Estimate Empirical CDF using ecdf() on sample

If I generate a sample of some distribution, for instance of the Exponential distribution then there is no issue using ecdf to plot the Empirical CDF. However, if I apply a function and take a sample I get the error

ERROR: LoadError: MethodError: no method matching ecdf(::Vector{Any})
Closest candidates are:
ecdf(::AbstractVector{T} where T<:Real; weights) at ~/.julia/packages/StatsBase/n494Y/src/empirical.jl:56

Why can’t I pass a sample of this sort?

Your vector is of type Any and the method requires vectors of Real numbers. You should convert your vector to Float64 or something related.

convert(Vector{Float64},data) where data is your vector should do it.

Likely the package should relax this restriction though.

3 Likes

That worked, interesting that it doesn’t accept as is. As you said perhaps should be relaxed.

The ECDF is only defined for real numbers and often implemented with sorting, which you don’t want to to fail 80% of the way in because it ran into an errant complex number or string. Although, an ::AbstractVector{Any} method could attempt a conversion step before passing the Vector{<:Real} to the usual method.

2 Likes

YASGuide says it should be relaxed also. As it says,

For example, AbstractArray{<:MyType} does not describe "any value of type <:AbstractArray containing elements of type <:MyType "; it only describes a subset of such values (e.g. typeof(Any[1]) <: AbstractArray{<:Number} is false ).

In my opinion this kind of error is really annoying. To me it’s understandable to get that error 80% through if it hits a string or whatever; this would be a really unusual case where I’m calling it on some very long input (otherwise 80% or 0% doesn’t matter) that’s also not validated/tested at all (otherwise there wouldn’t be a string).

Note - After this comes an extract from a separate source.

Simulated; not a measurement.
{"material": "amorphous Zn₀.₇La₀.₃O₀.₈₄N₀.₂₁ on 4H-SiC", "family": "amorphous insulators on GaN and silicon carbide", "design": {"channel": "4H-SiC", "host": "Zn", "guest": "La", "share": 0.3, "nitrogen": 0.2}, "what": "one periodic stack of amorphous Zn₀.₇La₀.₃O₀.₈₄N₀.₂₁ and 4H-SiC(0001), with two interfaces", "formula": "La17Zn40C120H24N15O55Si120", "method": "Quenched from the melt with the learned potential PET-MAD, and partly relaxed in r²SCAN with the channel's inner planes held. The barriers use this stack's line-up, HSE06 edges for the channel, and dielectric-dependent PBE0 edges for the vibrating glass. The channel is two mirrored halves, whose backs are capped with hydrogen and face each other across a gap.", "check_against_measurements": {"summary": "Barriers for holes were compared with 18 photoemission values from three groups, mostly of simple oxides on GaN. A change of insulator within one group's values was 0.63 eV off, against 1.03 eV for predicting no change, but among the metal oxides alone it was hardly better than predicting no change. Barriers for electrons failed the same check (1.6 eV off, no better than no change), and oxynitrides, the interface's own dipole and the other properties are unchecked.", "properties": {"barrier for holes": {"bar": "missed, with an error in a change of 0.63 eV, where 0.5 was allowed and predicting no change gives 1.03", "least_change_taken_as_resolved": "0.65 eV"}}, "failed": {"barrier for electrons": "an error in a change of 1.63 eV, against a bar of 0.50 and 1.60 for predicting no change"}}, "known_limit": "Against 12 measured cases on GaN and SiC, ten of this method's conduction edges were within about 0.8 eV, as often high as low. MgO's was about 3 eV too low, and that of an oxide of Al and Ti 1.5 eV too high. So a change in the barrier for electrons between insulators was no better than predicting none.", "caveats": ["By our own rule, a cell is partly crystallised if its cations' strongest Bragg peak is over half a perfect crystal's. Glassy ones have 0.15 to 0.4 of it, and some lie between.", "The hybrid's gaps of these glasses can miss those of real films by about 2 eV either way. Silica's is 9.9 eV against a measured 8.9 (Afanas'ev and Stesmans, 2000), and MgO's barriers on GaN are 2.3 eV for holes and 0.1 for electrons, against a measured 1.2 and 2.8 (Supardan and colleagues, 2019)."], "quench_ps": 14.4, "partly_crystallised": false, "strongest_bragg_peak_of_the_cations": 0.232, "barriers_ev": {"electrons": -0.876, "holes": 0.768}, "r2scan_gap_at_one_k_point_ev": 0.027, "largest_force_left_ev_angstrom": 0.111, "structure_from_learned_potential": {"lattice_angstrom": [[9.228, 5.328, 0.0], [-9.228, 5.328, 0.0], [0.0, 0.0, 48.791]], "sites_fractional": [["Si", 0.9992, 0.501, 0.5629], ["Si", 0.1716, 0.8423, 0.5638], ["Si", 0.9949, 0.9973, 0.5603], ["Si", 0.1687, 0.3335, 0.5613], ["Si", 0.331, 0.6654, 0.563], ["Si", 0.3339, 0.1686, 0.5618], ["Si", 0.5012, 0.5009, 0.5604], ["Si", 0.6633, 0.8322, 0.5633], ["Si", 0.5053, 0.0022, 0.5621], ["Si", 0.6655, 0.3332, 0.5611], ["Si", 0.835, 0.6652, 0.5621], ["Si", 0.8366, 0.1703, 0.5619], ["C", 0.1671, 0.6705, 0.5501], ["C", 0.338, 0.0035, 0.5492], ["C", 0.1654, 0.1651, 0.5486], ["C", 0.3334, 0.501, 0.5484], ["C", 0.4981, 0.8319, 0.5494], ["C", 0.4993, 0.3333, 0.5481], ["C", 0.6693, 0.6691, 0.5489], ["C", 0.8294, 1.0, 0.5488], ["C", 0.6697, 0.1681, 0.5486], ["C", 0.8329, 0.4995, 0.5486], ["C", 0.0014, 0.8335, 0.5488], ["C", 0.002, 0.3352, 0.5488], ["Si", 0.1668, 0.6677, 0.5111], ["Si", 0.3339, 0.0002, 0.5106], ["Si", 0.1665, 0.1664, 0.5101], ["Si", 0.333, 0.5005, 0.5101], ["Si", 0.4994, 0.8327, 0.5107], ["Si", 0.4998, 0.333, 0.5099], ["Si", 0.6675, 0.6676, 0.5104], ["Si", 0.832, 0.9997, 0.5103], ["Si", 0.6673, 0.1668, 0.5102], ["Si", 0.8334, 0.5001, 0.5103], ["Si", 0.0004, 0.8329, 0.5104], ["Si", 0.0002, 0.3338, 0.5103], ["C", 0.1667, 0.5, 0.4973], ["C", 0.3333, 0.8333, 0.4973], ["C", 0.1667, 1.0, 0.4973], ["C", 0.3333, 0.3333, 0.4973], ["C", 0.5, 0.6667, 0.4973], ["C", 0.5, 0.1667, 0.4973], ["C", 0.6667, 0.5, 0.4973], ["C", 0.8333, 0.8333, 0.4973], ["C", 0.6667, 1.0, 0.4973], ["C", 0.8333, 0.3333, 0.4973], ["C", 0.0, 0.6667, 0.4973], ["C", 0.0, 0.1667, 0.4973], ["Si", 0.1667, 0.5, 0.4585], ["Si", 0.3333, 0.8333, 0.4585], ["Si", 0.1667, 1.0, 0.4585], ["Si", 0.3333, 0.3333, 0.4585], ["Si", 0.5, 0.6667, 0.4585], ["Si", 0.5, 0.1667, 0.4585], ["Si", 0.6667, 0.5, 0.4585], ["Si", 0.8333, 0.8333, 0.4585], ["Si", 0.6667, 1.0, 0.4585], ["Si", 0.8333, 0.3333, 0.4585], ["Si", 0.0, 0.6667, 0.4585], ["Si", 0.0, 0.1667, 0.4585], ["C", 0.1667, 0.6667, 0.4455], ["C", 0.3333, 0.0, 0.4455], ["C", 0.1667, 0.1667, 0.4455], ["C", 0.3333, 0.5, 0.4455], ["C", 0.5, 0.8333, 0.4455], ["C", 0.5, 0.3333, 0.4455], ["C", 0.6667, 0.6667, 0.4455], ["C", 0.8333, 0.0, 0.4455], ["C", 0.6667, 0.1667, 0.4455], ["C", 0.8333, 0.5, 0.4455], ["C", 0.0, 0.8333, 0.4455], ["C", 0.0, 0.3333, 0.4455], ["Si", 0.1667, 0.6667, 0.4068], ["Si", 0.3333, 0.0, 0.4068], ["Si", 0.1667, 0.1667, 0.4068], ["Si", 0.3333, 0.5, 0.4068], ["Si", 0.5, 0.8333, 0.4068], ["Si", 0.5, 0.3333, 0.4068], ["Si", 0.6667, 0.6667, 0.4068], ["Si", 0.8333, 0.0, 0.4068], ["Si", 0.6667, 0.1667, 0.4068], ["Si", 0.8333, 0.5, 0.4068], ["Si", 0.0, 0.8333, 0.4068], ["Si", 0.0, 0.3333, 0.4068], ["C", 1.0, 0.5, 0.3941], ["C", 0.1667, 0.8333, 0.3941], ["C", 0.0, 0.0, 0.3941], ["C", 0.1667, 0.3333, 0.3941], ["C", 0.3333, 0.6667, 0.3941], ["C", 0.3333, 0.1667, 0.3941], ["C", 0.5, 0.5, 0.3941], ["C", 0.6667, 0.8333, 0.3941], ["C", 0.5, 1.0, 0.3941], ["C", 0.6667, 0.3333, 0.3941], ["C", 0.8333, 0.6667, 0.3941], ["C", 0.8333, 0.1667, 0.3941], ["Si", 1.0, 0.5, 0.3552], ["Si", 0.1667, 0.8333, 0.3552], ["Si", 0.0, 0.0, 0.3552], ["Si", 0.1667, 0.3333, 0.3552], ["Si", 0.3333, 0.6667, 0.3552], ["Si", 0.3333, 0.1667, 0.3552], ["Si", 0.5, 0.5, 0.3552], ["Si", 0.6667, 0.8333, 0.3552], ["Si", 0.5, 1.0, 0.3552], ["Si", 0.6667, 0.3333, 0.3552], ["Si", 0.8333, 0.6667, 0.3552], ["Si", 0.8333, 0.1667, 0.3552], ["C", 0.1667, 0.6667, 0.3423], ["C", 0.3333, 0.0, 0.3423], ["C", 0.1667, 0.1667, 0.3423], ["C", 0.3333, 0.5, 0.3423], ["C", 0.5, 0.8333, 0.3423], ["C", 0.5, 0.3333, 0.3423], ["C", 0.6667, 0.6667, 0.3423], ["C", 0.8333, 0.0, 0.3423], ["C", 0.6667, 0.1667, 0.3423], ["C", 0.8333, 0.5, 0.3423], ["C", 0.0, 0.8333, 0.3423], ["C", 0.0, 0.3333, 0.3423], ["H", 0.1667, 0.6667, 0.3204], ["H", 0.3333, 0.0, 0.3204], ["H", 0.1667, 0.1667, 0.3204], ["H", 0.3333, 0.5, 0.3204], ["H", 0.5, 0.8333, 0.3204], ["H", 0.5, 0.3333, 0.3204], ["H", 0.6667, 0.6667, 0.3204], ["H", 0.8333, 0.0, 0.3204], ["H", 0.6667, 0.1667, 0.3204], ["H", 0.8333, 0.5, 0.3204], ["H", 0.0, 0.8333, 0.3204], ["H", 0.0, 0.3333, 0.3204], ["Si", 0.0032, 0.5062, 0.9983], ["Si", 0.1714, 0.8359, 0.0013], ["Si", 0.9989, 0.002, 0.0001], ["Si", 0.1683, 0.3367, 0.9982], ["Si", 0.3365, 0.6707, 0.0013], ["Si", 0.3327, 0.1685, 0.9999], ["Si", 0.501, 0.5026, 0.0004], ["Si", 0.6689, 0.836, 0.9993], ["Si", 0.5025, 0.0025, 0.9998], ["Si", 0.6639, 0.3334, 0.0012], ["Si", 0.8363, 0.6685, 1.0], ["Si", 0.835, 0.1716, 0.9978], ["C", 0.168, 0.6685, 0.0136], ["C", 0.3368, 0.0044, 0.0131], ["C", 0.1668, 0.1694, 0.0123], ["C", 0.3335, 0.5009, 0.013], ["C", 0.5039, 0.8373, 0.0131], ["C", 0.4976, 0.3342, 0.0134], ["C", 0.6695, 0.6696, 0.0128], ["C", 0.8337, 0.004, 0.0122], ["C", 0.6688, 0.1683, 0.0129], ["C", 0.8344, 0.5012, 0.0126], ["C", 0.0018, 0.8358, 0.013], ["C", 0.0018, 0.3372, 0.0114], ["Si", 0.1664, 0.6664, 0.0518], ["Si", 0.3342, 0.001, 0.0516], ["Si", 0.1668, 0.1675, 0.0512], ["Si", 0.3328, 0.4996, 0.0515], ["Si", 0.501, 0.8343, 0.0516], ["Si", 0.4991, 0.3332, 0.0518], ["Si", 0.6672, 0.6673, 0.0514], ["Si", 0.8332, 0.001, 0.0511], ["Si", 0.6674, 0.1667, 0.0514], ["Si", 0.8339, 0.5002, 0.0514], ["Si", 0.0, 0.8337, 0.0516], ["Si", 0.0003, 0.3341, 0.0507], ["C", 0.1667, 0.5, 0.0644], ["C", 0.3333, 0.8333, 0.0644], ["C", 0.1667, 1.0, 0.0644], ["C", 0.3333, 0.3333, 0.0644], ["C", 0.5, 0.6667, 0.0644], ["C", 0.5, 0.1667, 0.0644], ["C", 0.6667, 0.5, 0.0644], ["C", 0.8333, 0.8333, 0.0644], ["C", 0.6667, 1.0, 0.0644], ["C", 0.8333, 0.3333, 0.0644], ["C", 0.0, 0.6667, 0.0644], ["C", 0.0, 0.1667, 0.0644], ["Si", 0.1667, 0.5, 0.1032], ["Si", 0.3333, 0.8333, 0.1032], ["Si", 0.1667, 1.0, 0.1032], ["Si", 0.3333, 0.3333, 0.1032], ["Si", 0.5, 0.6667, 0.1032], ["Si", 0.5, 0.1667, 0.1032], ["Si", 0.6667, 0.5, 0.1032], ["Si", 0.8333, 0.8333, 0.1032], ["Si", 0.6667, 1.0, 0.1032], ["Si", 0.8333, 0.3333, 0.1032], ["Si", 0.0, 0.6667, 0.1032], ["Si", 0.0, 0.1667, 0.1032], ["C", 0.1667, 0.6667, 0.1161], ["C", 0.3333, 0.0, 0.1161], ["C", 0.1667, 0.1667, 0.1161], ["C", 0.3333, 0.5, 0.1161], ["C", 0.5, 0.8333, 0.1161], ["C", 0.5, 0.3333, 0.1161], ["C", 0.6667, 0.6667, 0.1161], ["C", 0.8333, 0.0, 0.1161], ["C", 0.6667, 0.1667, 0.1161], ["C", 0.8333, 0.5, 0.1161], ["C", 0.0, 0.8333, 0.1161], ["C", 0.0, 0.3333, 0.1161], ["Si", 0.1667, 0.6667, 0.1548], ["Si", 0.3333, 0.0, 0.1548], ["Si", 0.1667, 0.1667, 0.1548], ["Si", 0.3333, 0.5, 0.1548], ["Si", 0.5, 0.8333, 0.1548], ["Si", 0.5, 0.3333, 0.1548], ["Si", 0.6667, 0.6667, 0.1548], ["Si", 0.8333, 0.0, 0.1548], ["Si", 0.6667, 0.1667, 0.1548], ["Si", 0.8333, 0.5, 0.1548], ["Si", 0.0, 0.8333, 0.1548], ["Si", 0.0, 0.3333, 0.1548], ["C", 1.0, 0.5, 0.1676], ["C", 0.1667, 0.8333, 0.1676], ["C", 0.0, 0.0, 0.1676], ["C", 0.1667, 0.3333, 0.1676], ["C", 0.3333, 0.6667, 0.1676], ["C", 0.3333, 0.1667, 0.1676], ["C", 0.5, 0.5, 0.1676], ["C", 0.6667, 0.8333, 0.1676], ["C", 0.5, 1.0, 0.1676], ["C", 0.6667, 0.3333, 0.1676], ["C", 0.8333, 0.6667, 0.1676], ["C", 0.8333, 0.1667, 0.1676], ["Si", 1.0, 0.5, 0.2064], ["Si", 0.1667, 0.8333, 0.2064], ["Si", 0.0, 0.0, 0.2064], ["Si", 0.1667, 0.3333, 0.2064], ["Si", 0.3333, 0.6667, 0.2064],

Yea the problem here is that the vector was erroneously of type Any, which is likely the most common reason people would pass Vector{Any} to methods like this anyway (perhaps because they read it from a file and did not check to see the result was correctly typed). The elements are really floats and all of the computation will work just fine, so it should not error.

The restriction on the vector type is most likely there for historical reasons (lots of code in StatsBase does that). PR welcome to fix it!

2 Likes